How ATS really works (and what actually matters)
Applicant Tracking Systems (ATS) don’t decide your entire fate. They parse the text of your resume, extract fields, and let recruiters filter for things like skills, years of experience, and location. Your goal is to be **easily parsable** and **clearly relevant** for the role.
That means your resume should be readable as plain text, include the right terms, and avoid design elements that break parsing (columns, icons in place of bullets, heavy tables). Focus on **keyword alignment** inside your achievements, not a generic skill dump.
ATS-safe formatting: the essentials
- One column, left-aligned; standard fonts (Inter, Arial, Calibri, Helvetica).
- Headings like Experience, Education, Skills are fine.
- Use real bullet characters or dashes — not images or icons.
- Dates in a consistent format: Jan 2022 – Mar 2025.
- Hyperlinks are okay, but display the URL or anchor text (ATS may drop the link).
Free 15-point ATS checklist
- Contact block: Name • Phone • Email • City/Region • LinkedIn.
- Target title: Put the role you’re applying for under your name.
- Summary: 2–3 lines tailored to the job’s top priorities.
- Experience bullets: Each bullet = action + impact + job keyword.
- Skills: Group by category; keep it truthful and aligned to the role.
- Education/certs: Plain text, consistent styling.
- File: Text-based PDF (DOCX only when asked).
- Layout: One column, no tables/graphics for layout.
- Dates: Consistent format, include months for recency clarity.
- Acronyms: Include both acronym and expanded term (e.g., “SQL (Structured Query Language)”).
- Numbers: Use metrics wherever possible (%, $, #, time saved).
- Keywords: Pull 6–10 from the job and mirror them naturally.
- File name:
Firstname-Lastname-Role-2025.pdf. - Read order test: Copy-paste from the PDF to plain text.
- Length: 1 page (0–7 years), 2 pages (8+), never tiny fonts.
Free vs paid ATS checkers (what you actually get)

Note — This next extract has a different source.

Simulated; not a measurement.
{"formula": "Nb2MoIr", "space_group": "P4/mmm", "property": "plasma frequency and Fermi velocity", "method": {"name": "r²SCAN", "program": "The DFT code and BoltzTraP2 26.3.1", "known_error": "In our tests on 28 metals, its plasma frequencies missed the measured ones by 13% in the median and were mostly too high, most of all in the magnets Fe and FeSn, at 1.7 and 2.6 times the measured."}, "notes": ["BoltzTraP2 interpolated the bands from 294 irreducible k-points. The sums over the Fermi surface are at 300 K, without spin–orbit coupling. The plasma frequency is Drude's, unscreened. All electrons are taken to have one mean free path λ, which isn't calculated. Correlations that make electrons heavier are left out."], "structure": {"cell": {"a": 4.46, "c": 3.295}, "sites": [["Nb", "2e", 0, 0.5, 0.5], ["Mo", "1a", 0, 0, 0], ["Ir", "1c", 0.5, 0.5, 0]], "relaxed_in": "r²SCAN", "starting_structure": "a calculated one from the Alexandria database"}, "values": {"plasma_frequency_eV": 5.73, "rms_fermi_velocity_1e5_m_per_s": 5.52, "resistivity_times_mean_free_path_1e-16_ohm_m2": 8.73, "lowest_plasma_frequency_eV": 5.49, "highest_plasma_frequency_eV": 6.19, "resistivity_times_mean_free_path_along_best_axis_1e-16_ohm_m2": 7.45, "resistivity_times_mean_free_path_along_worst_axis_1e-16_ohm_m2": 9.55}, "ground_state": {"method": "r²SCAN", "program": "dft", "energy_above_hull_meV_per_atom": 50, "magnetic_order": "none"}, "notes_on_the_results": {"notes": ["The plasma frequency is 5.49 eV in the ab plane and 6.19 along c, with a root mean square of 5.73. On their own k-mesh, these sums have 0.68 states per eV and atom at the Fermi level.", "The resistivity times λ is 9.55 × 10⁻¹⁶ Ω m² in the ab plane and 7.45 along c, with a harmonic mean of 8.73."]}, "run_times": {"this_property": ["r²SCAN single point with band energies, 3 runs (4 atoms, 686 k-points): from 7 s (bands at 120 k-points) to 10 s (bands at 320 k-points) on 4 vCPUs (AMD EPYC), summing to 26 s.", "BoltzTraP2, band interpolation and Boltzmann transport, 2 runs (4 atoms, 8 bands): 8 s (120 irreducible k-points) and 10 s (294 irreducible k-points) on 4 vCPUs (AMD EPYC).", "Together these used 2.9 vCPU-minutes."]}}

| Checker type | Pros | Cons | Best for |
|---|---|---|---|
| Free “ATS score” sites | Quick feedback; catches obvious formatting issues | Scores are opaque; keyword advice can be generic | Initial sanity check |
| Paid resume reviews | Human feedback; role-specific edits | Quality varies; still need to tailor per job | Mid-career pivots and specialized roles |
| DIY + real job posting | Most accurate; aligns to the actual role | Requires effort; no shiny score | Every application you care about |
Bottom line: use tools to catch formatting gaps, but tailor your resume to the job description to actually pass recruiter filters.
5 steps to an ATS-ready resume (today)
- Pick one target role. Pull 6–10 core keywords from 3 real postings.
- Fix the layout. One column, standard fonts, no graphics/tables for layout.
- Rewrite bullets. Use action + impact, and naturally weave in target keywords.
- Export & test. PDF (text-based). Copy-paste test for read order.
- Tailor per application. Adjust 3–5 bullets to mirror the posting.
FAQs
Should I include a photo or icons?
No. Photos and icon-fonts often break parsing and can introduce bias. Keep it text-only.
Do templates help?
Only if they’re simple and text-based. Many “designed” templates use tables/columns that scramble parsing.
What about two pages?
1 page if you’re under ~7 years of experience, 2 pages otherwise. Avoid tiny fonts and dense walls of text.